To the extent the Court’s opinion rests on California law, its reasoning seems sound. However, the Court failed to consider the existence of federal maritime case law, which arguably contradicts and conflicts with California’s FHRL. Under federal maritime law, specific duties of care are imposed upon the owners of wharfs and marinas. While a marina owner does not guarantee the safety of a boat at its dock, it is “under a duty to exercise reasonable diligence to furnish a safe berth and to avoid damage to the vessel. This includes the duty to ascertain the condition of the berth, to make it safe or warn the ship of any hidden hazard or deficiency known to the wharfinger or which, in the exercise of reasonable care and inspection, should be known to him and not reasonably known to the shipowner.” Trade Banner Line Inc. v. Caribbean Steamship Co. 521 F 2d 229, 230 (5th Cir 1975). Where a wharf owner knows the draft of a vessel on its premises, and knows that tidal changes may make the berth unsafe for a vessel of that draft, the wharf owner must “use reasonable diligence to determine whether the dockage spaces were reasonably safe” for the yachts which were going to use them. “J. Frank Doubleday v. Corinthian Yacht Club 1979 AMC 2578 (D MD 1973). Here, the Marina had dredged the berth in the past because of silt accumulations, and was presumably aware that the houseboat could be negatively impacted by the accumulation of silt and debris. It is unclear whether the Marina had ever warned the houseboat owner of the silting problem. Had federal law been applied to this action, the court could well have reached another conclusion.

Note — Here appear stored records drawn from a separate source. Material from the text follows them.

Relaxed surfaces of InAuZn3Pd3 (R3m)

Miller indices refer to the conventional cell with roughly a = 4.4 Å, c = 21.6 Å. A slab's termination, or an adsorbate's site, needn't be the most stable one. Unless it was free, the lattice is the bulk crystal's, which may come from another functional.

A (01-18) slab (4 Au, 4 In, 12 Pd and 12 Zn atoms), relaxed in RPBE with the first 16 atoms held:
32
Lattice="4.4988 0 0 0 12.7732 0 0 0 21.2972" pbc="T T F"
Pd 2.249 1.704 9.449
Pd 2.249 4.889 9.436
Zn 0 3.358 9.529
In 0 6.512 9.474
Zn 0 9.716 9.489
Zn 0 0.18 9.55
Pd 2.249 8.195 9.594
Au 2.249 11.379 9.582
Pd 0 1.72 11.703
In 2.249 3.343 11.741
Pd 0 11.308 11.715
Zn 2.249 0.189 11.795
Zn 2.249 6.547 11.755
Au 0 8.21 11.848
Zn 2.249 9.784 11.817
Pd 0 5.026 11.861
In 2.249 9.752 6.882
Zn 2.249 0.155 7.207
Zn 2.249 3.33 7.238
Zn 2.249 6.519 7.24
Au 0 1.73 7.276
Pd 0 4.809 7.34
Pd 0 8.171 7.32
Pd 0 11.406 7.425
Pd 2.249 1.755 13.944
Pd 2.249 8.148 13.868
Pd 2.249 11.322 13.893
Zn 0 3.355 14.056
Au 2.249 5.062 14.106
Zn 0 6.628 14.15
Zn 0 9.777 14.075
In 0 0.145 14.311

A (01-18) slab (4 Au, 4 In, 12 Pd and 12 Zn atoms), relaxed in RPBE with the first 16 atoms held:
32
Lattice="4.4988 0 0 0 12.7732 0 0 0 21.2972" pbc="T T F"
In 2.249 9.752 5.632
Zn 2.249 0.155 5.957
Au 0 1.73 6.026
Zn 2.249 3.33 5.988
Zn 2.249 6.519 5.99
Pd 0 4.809 6.09
Pd 0 8.171 6.07
Pd 0 11.406 6.175
Pd 2.249 1.704 8.199
Pd 2.249 4.889 8.186
In 0 6.512 8.224
Zn 0 9.716 8.239
Zn 0 0.18 8.3
Zn 0 3.358 8.279
Pd 2.249 8.195 8.344
Au 2.249 11.379 8.332
Pd 0 1.67 10.449
In 2.249 3.319 10.486
Pd 0 4.969 10.473
Zn 2.249 6.516 10.47
Au 0 8.201 10.531
Zn 2.249 9.8 10.514
Pd 0 11.353 10.457
Zn 2.249 0.161 10.555
Pd 2.249 8.143 12.549
Pd 2.249 11.294 12.635
Pd 2.249 1.745 12.698
Zn 0 3.359 12.769
Au 2.249 5.052 12.829
Zn 0 6.601 12.812
Zn 0 9.755 12.778
In 0 0.128 13.067

A (01-18) slab (4 Au, 4 In, 12 Pd and 12 Zn atoms), relaxed in RPBE with the first 16 atoms held:
32
Lattice="4.4988 0 0 0 12.7732 0 0 0 21.2972" pbc="T T F"
In 0 0.145 5.736
Au 2.249 5.062 5.941
Zn 0 6.628 5.898
Zn 0 3.355 5.991
Zn 0 9.777 5.972
Pd 2.249 1.755 6.104
Pd 2.249 8.148 6.179
Pd 2.249 11.322 6.154
Pd 0 5.026 8.186
Au 0 8.21 8.199
Zn 2.249 9.784 8.23
Zn 2.249 0.189 8.252
Pd 0 1.72 8.344
In 2.249 3.343 8.306
Zn 2.249 6.547 8.292
Pd 0 11.308 8.332
Pd 2.249 8.283 10.43
Zn 0 0.161 10.466
Pd 2.249 1.667 10.494
Zn 0 3.322 10.484
Pd 2.249 4.92 10.522
Au 2.249 11.332 10.462
In 0 6.568 10.556
Zn 0 9.764 10.575
Pd 0 4.813 12.636
Pd 0 11.437 12.64
Au 0 1.732 12.73
Zn 2.249 3.333 12.715
Pd 0 8.193 12.73
Zn 2.249 0.176 12.804
Zn 2.249 6.532 12.759
In 2.249 9.771 13.19

A (01-18) slab with H added as an adsorbate (8 Au, 1 H, 8 In, 24 Pd and 24 Zn atoms), relaxed in RPBE with the first 32 atoms held:
65
Lattice="8.9977 0 0 0 12.7732 0 0 0 21.2972" pbc="T T F"
In 2.249 9.752 5.632
In 6.748 9.752 5.632
Zn 2.249 0.155 5.957
Zn 6.748 0.155 5.957
Au 0 1.73 6.026
Au 4.499 1.73 6.026
Zn 2.249 3.33 5.988
Zn 6.748 3.33 5.988
Zn 2.249 6.519 5.99
Zn 6.748 6.519 5.99
Pd 0 4.809 6.09
Pd 4.499 4.809 6.09
Pd 0 8.171 6.07
Pd 4.499 8.171 6.07
Pd 0 11.406 6.175
Pd 4.499 11.406 6.175
Pd 2.249 1.704 8.199
Pd 6.748 1.704 8.199
Pd 2.249 4.889 8.186
Pd 6.748 4.889 8.186
In 0 6.512 8.224
In 4.499 6.512 8.224
Zn 0 9.716 8.239
Zn 4.499 9.716 8.239
Zn 0 0.18 8.3
Zn 4.499 0.18 8.3
Zn 0 3.358 8.279
Zn 4.499 3.358 8.279
Pd 2.249 8.195 8.344
Pd 6.748 8.195 8.344
Au 2.249 11.379 8.332
Au 6.748 11.379 8.332
Pd 0.002 1.663 10.439
Pd 4.481 1.656 10.443
Pd -0.001 4.938 10.439
Pd 4.48 4.951 10.444
Pd 4.496 11.345 10.437
In 2.244 3.31 10.51
In 6.737 3.308 10.487
Zn 6.742 6.509 10.482
Zn 2.241 6.562 10.517
Au 0.001 8.22 10.538
Au 4.488 8.229 10.538
Zn 2.245 9.813 10.523
Zn 6.743 9.805 10.53
Pd 0 11.348 10.452
Zn 2.242 0.111 10.596
Zn 6.743 0.169 10.563
Pd 6.727 8.133 12.554
Pd 2.237 1.693 12.694
Pd 6.737 1.757 12.705
Pd 2.195 8.238 12.653
Pd 6.728 11.308 12.655
Zn 0.002 3.361 12.784
Zn 4.474 3.368 12.783
Au 6.744 5.019 12.827
Au 2.236 5.105 12.821
Zn 4.498 6.582 12.778
Zn 8.967 6.583 12.787
Zn 4.561 9.757 12.816
Zn 8.905 9.763 12.797
Pd 2.213 11.21 12.759
In 4.486 0.118 13.058
In 8.978 0.124 13.072
H 2.707 9.694 13.634

A (01-18) slab with H added as an adsorbate (8 Au, 1 H, 8 In, 24 Pd and 24 Zn atoms), relaxed in RPBE with the first 32 atoms held:
65
Lattice="8.9977 0 0 0 12.7732 0 0 0 21.2972" pbc="T T F"
In 0 0.145 5.736
In 4.499 0.145 5.736
Au 2.249 5.062 5.941
Au 6.748 5.062 5.941
Zn 0 6.628 5.898
Zn 4.499 6.628 5.898
Zn 0 3.355 5.991
Zn 4.499 3.355 5.991
Zn 0 9.777 5.972
Zn 4.499 9.777 5.972
Pd 2.249 1.755 6.104
Pd 6.748 1.755 6.104
Pd 2.249 8.148 6.179
Pd 6.748 8.148 6.179
Pd 2.249 11.322 6.154
Pd 6.748 11.322 6.154
Pd 0 5.026 8.186
Pd 4.499 5.026 8.186
Au 0 8.21 8.199
Au 4.499 8.21 8.199
Zn 2.249 9.784 8.23
Zn 6.748 9.784 8.23
Zn 2.249 0.189 8.252
Zn 6.748 0.189 8.252
Pd 0 1.72 8.344
Pd 4.499 1.72 8.344
In 2.249 3.343 8.306
In 6.748 3.343 8.306
Zn 2.249 6.547 8.292
Zn 6.748 6.547 8.292
Pd 0 11.308 8.332
Pd 4.499 11.308 8.332
Pd 2.233 8.28 10.405
Pd 6.765 8.287 10.399
Zn 0.003 0.185 10.504
Zn 4.503 0.158 10.477
Pd 2.246 1.666 10.503
Pd 6.761 1.668 10.509
Zn 0.008 3.295 10.481
Zn 4.489 3.32 10.506
Pd 2.248 4.924 10.518
Pd 6.763 4.909 10.533
Au 2.249 11.334 10.456
Au 6.753 11.335 10.456
In 0.001 6.545 10.615
In 4.507 6.578 10.556
Zn 0.002 9.786 10.598
Zn 4.499 9.763 10.571
Pd 4.492 4.861 12.642
Pd 4.501 11.415 12.645
Zn 6.652 3.308 12.7
Zn 2.303 3.355 12.707
Pd 8.944 4.684 12.692
Pd 0.004 8.228 12.743
Pd 4.499 8.216 12.728
Pd 8.989 11.48 12.676
Zn 2.247 0.149 12.812
Zn 6.711 0.159 12.827
Au 4.463 1.699 12.76
Zn 2.261 6.583 12.764
Zn 6.74 6.575 12.772
Au 8.947 1.662 12.879
In 2.243 9.783 13.209
In 6.751 9.774 13.208
H 0.486 3.273 13.686

A (01-18) slab with H added as an adsorbate (8 Au, 1 H, 8 In, 24 Pd and 24 Zn atoms), relaxed in RPBE with the first 32 atoms held:
65
Lattice="8.9977 0 0 0 12.7732 0 0 0 21.2972" pbc="T T F"
In 0 0.145 5.736
In 4.499 0.145 5.736
Au 2.249 5.062 5.941
Au 6.748 5.062 5.941
Zn 0 6.628 5.898
Zn 4.499 6.628 5.898
Zn 0 3.355 5.991
Zn 4.499 3.355 5.991
Zn 0 9.777 5.972
Zn 4.499 9.777 5.972
Pd 2.249 1.755 6.104
Pd 6.748 1.755 6.104
Pd 2.249 8.148 6.179
Pd 6.748 8.148 6.179
Pd 2.249 11.322 6.154
Pd 6.748 11.322 6.154
Pd 0 5.026 8.186
Pd 4.499 5.026 8.186
Au 0 8.21 8.199
Au 4.499 8.21 8.199
Zn 2.249 9.784 8.23
Zn 6.748 9.784 8.23
Zn 2.249 0.189 8.252
Zn 6.748 0.189 8.252
Pd 0 1.72 8.344
Pd 4.499 1.72 8.344
In 2.249 3.343 8.306
In 6.748 3.343 8.306
Zn 2.249 6.547 8.292
Zn 6.748 6.547 8.292
Pd 0 11.308 8.332
Pd 4.499 11.308 8.332
Pd 2.279 8.274 10.405
Pd 6.781 8.269 10.43
Zn 0.018 0.151 10.48
Zn 4.514 0.15 10.468
Pd 6.77 1.646 10.48
Pd 2.253 1.651 10.483
Zn 4.516 3.314 10.489
Zn 0.016 3.355 10.528
Pd 2.274 4.942 10.505
Pd 6.782 4.943 10.518
In 0.03 6.576 10.539
Au 2.258 11.318 10.466
Au 6.78 11.322 10.466
In 4.52 6.569 10.57
Zn 0.024 9.723 10.634
Zn 4.526 9.769 10.585
Pd 4.519 4.792 12.636
Pd 4.536 11.437 12.644
Au 4.533 1.718 12.729
Au 0.031 1.755 12.73
Zn 2.268 3.334 12.685
Zn 6.783 3.324 12.689
Pd 8.993 4.933 12.725
Pd 4.521 8.202 12.75
Pd 0.039 11.414 12.656
Zn 2.283 0.169 12.812
Zn 6.789 0.165 12.813
Zn 2.372 6.522 12.817
Zn 6.688 6.535 12.785
Pd 0.006 8.03 12.857
In 2.262 9.744 13.178
In 6.792 9.752 13.186
H 0.528 6.465 13.629

A (01-18) slab with CO added as an adsorbate (8 Au, 1 C, 8 In, 1 O, 24 Pd and 24 Zn atoms), relaxed in RPBE with the first 32 atoms held:
66
Lattice="8.9977 0 0 0 12.7732 0 0 0 21.2972" pbc="T T F"
In 0 0.145 5.736
In 4.499 0.145 5.736
Au 2.249 5.062 5.941
Au 6.748 5.062 5.941
Zn 0 6.628 5.898
Zn 4.499 6.628 5.898
Zn 0 3.355 5.991
Zn 4.499 3.355 5.991
Zn 0 9.777 5.972
Zn 4.499 9.777 5.972
Pd 2.249 1.755 6.104
Pd 6.748 1.755 6.104
Pd 2.249 8.148 6.179
Pd 6.748 8.148 6.179
Pd 2.249 11.322 6.154
Pd 6.748 11.322 6.154
Pd 0 5.026 8.186
Pd 4.499 5.026 8.186
Au 0 8.21 8.199
Au 4.499 8.21 8.199
Zn 2.249 9.784 8.23
Zn 6.748 9.784 8.23
Zn 2.249 0.189 8.252
Zn 6.748 0.189 8.252
Pd 0 1.72 8.344
Pd 4.499 1.72 8.344
In 2.249 3.343 8.306
In 6.748 3.343 8.306
Zn 2.249 6.547 8.292
Zn 6.748 6.547 8.292
Pd 0 11.308 8.332
Pd 4.499 11.308 8.332
Pd 2.236 8.29 10.407
Pd 6.762 8.29 10.407
Zn 0 0.127 10.455
Zn 4.499 0.167 10.476
Pd 2.229 1.637 10.478
Pd 6.768 1.637 10.478
Zn 0 3.342 10.513
Zn 4.499 3.291 10.496
Au 2.261 11.33 10.461
Au 6.737 11.33 10.461
Pd 2.226 4.908 10.559
Pd 6.771 4.908 10.559
In 0 6.538 10.606
In 4.499 6.567 10.566
Zn 0 9.784 10.556
Zn 4.499 9.761 10.572
Pd 4.499 4.78 12.62
Pd 4.499 11.431 12.645
Au 0 1.655 12.691
Zn 2.279 3.268 12.676
Zn 6.719 3.268 12.676
Zn 2.3 6.617 12.708
Zn 6.698 6.617 12.708
Pd 4.499 8.235 12.737
Pd 0 8.271 12.696
Pd 0 11.425 12.659
Zn 2.255 0.146 12.826
Zn 6.743 0.146 12.826
Au 4.499 1.69 12.778
Pd 0 4.749 12.864
In 2.255 9.79 13.223
In 6.743 9.79 13.223
C 0 4.939 14.802
O 0 4.993 15.955

A (01-18) slab with CO added as an adsorbate (8 Au, 1 C, 8 In, 1 O, 24 Pd and 24 Zn atoms), relaxed in RPBE with the first 32 atoms held:
66
Lattice="8.9977 0 0 0 12.7732 0 0 0 21.2972" pbc="T T F"
In 2.249 9.752 5.632
In 6.748 9.752 5.632
Zn 2.249 0.155 5.957
Zn 6.748 0.155 5.957
Au 0 1.73 6.026
Au 4.499 1.73 6.026
Zn 2.249 3.33 5.988
Zn 6.748 3.33 5.988
Zn 2.249 6.519 5.99
Zn 6.748 6.519 5.99
Pd 0 4.809 6.09
Pd 4.499 4.809 6.09
Pd 0 8.171 6.07
Pd 4.499 8.171 6.07
Pd 0 11.406 6.175
Pd 4.499 11.406 6.175
Pd 2.249 1.704 8.199
Pd 6.748 1.704 8.199
Pd 2.249 4.889 8.186
Pd 6.748 4.889 8.186
In 0 6.512 8.224
In 4.499 6.512 8.224
Zn 0 9.716 8.239
Zn 4.499 9.716 8.239
Zn 0 0.18 8.3
Zn 4.499 0.18 8.3
Zn 0 3.358 8.279
Zn 4.499 3.358 8.279
Pd 2.249 8.195 8.344
Pd 6.748 8.195 8.344
Au 2.249 11.379 8.332
Au 6.748 11.379 8.332
Pd 4.505 1.673 10.439
Pd 8.991 1.673 10.439
Pd 0.019 4.93 10.432
Pd 4.48 4.93 10.432
Pd 0.011 11.371 10.44
Pd 4.487 11.371 10.44
Zn 2.249 0.178 10.548
Zn 6.748 0.174 10.545
In 2.249 3.298 10.485
In 6.748 3.323 10.489
Zn 6.748 6.496 10.483
Zn 6.748 9.807 10.522
Zn 2.249 6.555 10.551
Au 0.043 8.202 10.568
Au 4.456 8.202 10.568
Zn 2.249 9.781 10.556
Pd 6.748 8.136 12.518
Pd 6.748 11.348 12.638
Pd 2.249 11.353 12.622
Pd 2.249 1.741 12.708
Pd 6.748 1.754 12.699
Zn 4.526 6.508 12.735
Zn 8.971 6.508 12.735
Zn 4.554 9.827 12.723
Zn 8.943 9.827 12.723
Zn 0.001 3.347 12.809
Zn 4.497 3.347 12.809
Au 2.249 4.974 12.817
Au 6.748 4.983 12.866
Pd 2.249 8.163 12.863
In 4.503 0.158 13.096
In 8.994 0.158 13.096
C 2.249 8.372 14.789
O 2.249 8.457 15.94

A (01-18) slab with CO added as an adsorbate (8 Au, 1 C, 8 In, 1 O, 24 Pd and 24 Zn atoms), relaxed in RPBE with the first 32 atoms held:
66
Lattice="8.9977 0 0 0 12.7732 0 0 0 21.2972" pbc="T T F"
In 2.249 9.752 5.632
In 6.748 9.752 5.632
Zn 2.249 0.155 5.957
Zn 6.748 0.155 5.957
Au 0 1.73 6.026
Au 4.499 1.73 6.026
Zn 2.249 3.33 5.988
Zn 6.748 3.33 5.988
Zn 2.249 6.519 5.99
Zn 6.748 6.519 5.99
Pd 0 4.809 6.09
Pd 4.499 4.809 6.09
Pd 0 8.171 6.07
Pd 4.499 8.171 6.07
Pd 0 11.406 6.175
Pd 4.499 11.406 6.175
Pd 2.249 1.704 8.199
Pd 6.748 1.704 8.199
Pd 2.249 4.889 8.186
Pd 6.748 4.889 8.186
In 0 6.512 8.224
In 4.499 6.512 8.224
Zn 0 9.716 8.239
Zn 4.499 9.716 8.239
Zn 0 0.18 8.3
Zn 4.499 0.18 8.3
Zn 0 3.358 8.279
Zn 4.499 3.358 8.279
Pd 2.249 8.195 8.344
Pd 6.748 8.195 8.344
Au 2.249 11.379 8.332
Au 6.748 11.379 8.332
Pd 0.021 1.667 10.442
Pd 4.478 1.667 10.442
Pd 0.01 4.941 10.442
Pd 4.489 4.941 10.442
Zn 6.748 0.192 10.532
In 2.249 3.321 10.51
In 6.748 3.304 10.481
Zn 2.249 6.546 10.533
Zn 6.748 6.498 10.461
Au 0.037 8.205 10.543
Au 4.462 8.205 10.543
Zn 2.249 9.82 10.519
Zn 6.748 9.805 10.528
Pd 0.024 11.361 10.452
Pd 4.475 11.361 10.452
Zn 2.249 0.115 10.62
Pd 6.748 8.076 12.532
Pd 6.748 11.403 12.634
Pd 2.249 1.727 12.708
Pd 6.748 1.759 12.706
Pd 2.249 8.274 12.744
Zn 4.695 9.789 12.713
Zn 8.802 9.789 12.713
Zn 0.011 3.365 12.788
Zn 4.488 3.365 12.788
Au 6.748 4.997 12.825
Zn 4.508 6.556 12.785
Zn 8.989 6.556 12.785
Au 2.249 5.096 12.851
Pd 2.249 11.118 12.869
In 0.021 0.14 13.073
In 4.478 0.14 13.073
C 2.249 9.596 14.328
O 2.249 9.571 15.501

A (11-20) slab with H added as an adsorbate (4 Au, 1 H, 4 In, 12 Pd and 12 Zn atoms), relaxed in RPBE with the first 16 atoms held:
33
Lattice="7.7922 0 0 2.5974 7.4303 0 0 0 21.0883" pbc="T T F"
In 2.598 7.372 5.595
Zn 2.623 1.832 5.877
Au 7.821 2.843 5.9
Zn 5.2 3.747 5.888
Pd 5.226 1.033 6.02
Zn 7.784 5.574 5.966
Pd 5.181 6.418 6.016
Pd 2.61 4.572 6.081
Zn 6.51 1.848 8.137
Zn 9.042 3.79 8.139
In 6.492 7.409 8.149
Pd 1.286 1.013 8.224
Au 3.887 2.898 8.236
Zn 3.888 5.65 8.176
Pd 9.127 6.499 8.157
Pd 6.44 4.598 8.255
Pd 5.194 1.06 10.326
Au 7.762 2.9 10.342
Pd 2.551 4.588 10.332
Zn 7.821 5.693 10.431
Pd 5.224 6.499 10.428
In 2.588 7.401 10.403
Zn 2.575 1.819 10.471
Zn 5.144 3.798 10.465
Pd 6.579 4.617 12.482
Pd 1.231 0.923 12.631
Zn 3.938 5.488 12.58
Zn 6.462 1.928 12.667
Au 3.863 2.791 12.684
Zn 1.316 3.754 12.665
Pd 9.19 6.488 12.67
In 6.506 7.371 12.958
H 7.521 0.394 13.507

A (11-20) slab with H added as an adsorbate (4 Au, 1 H, 4 In, 12 Pd and 12 Zn atoms), relaxed in RPBE with the first 16 atoms held:
33
Lattice="7.7922 0 0 2.5974 7.4303 0 0 0 21.0883" pbc="T T F"
In 2.598 7.372 5.595
Zn 2.623 1.832 5.877
Au 7.821 2.843 5.9
Zn 5.2 3.747 5.888
Pd 5.226 1.033 6.02
Zn 7.784 5.574 5.966
Pd 5.181 6.418 6.016
Pd 2.61 4.572 6.081
Zn 6.51 1.848 8.137
Zn 9.042 3.79 8.139
In 6.492 7.409 8.149
Pd 1.286 1.013 8.224
Au 3.887 2.898 8.236
Zn 3.888 5.65 8.176
Pd 9.127 6.499 8.157
Pd 6.44 4.598 8.255
Pd 2.531 4.613 10.311
Pd 5.138 1.048 10.368
Au 7.774 2.918 10.351
Zn 7.758 5.676 10.375
Pd 5.21 6.55 10.429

Most current marina leases contain exculpatory clauses which may insulate a marina from liability arising from negligent berth maintenance. Depending on the specific wording of the clause, and the jurisdiction involved, such clauses are often found to be valid. See, for example, Sander v. Alexander Richardson Investments 334 F3d 712 (8thCir 2003) and Markel American Ins. Co. v. Dagmar’s Marina LLC 2007 AMC 2259 (Wash App 2007), which held that an “own negligence” exculpatory clause is valid if it is “sufficiently clear,” versus Pelletier v. Alameda Yacht Harbor 188 Cal App 3d 1551 (1986), which found a Marina’s contractual exculpation for its own negligence to be void as against public policy. The lesson to be drawn from this case that an early and thorough examination of choice of law issues can have a significant impact on the outcome of a case.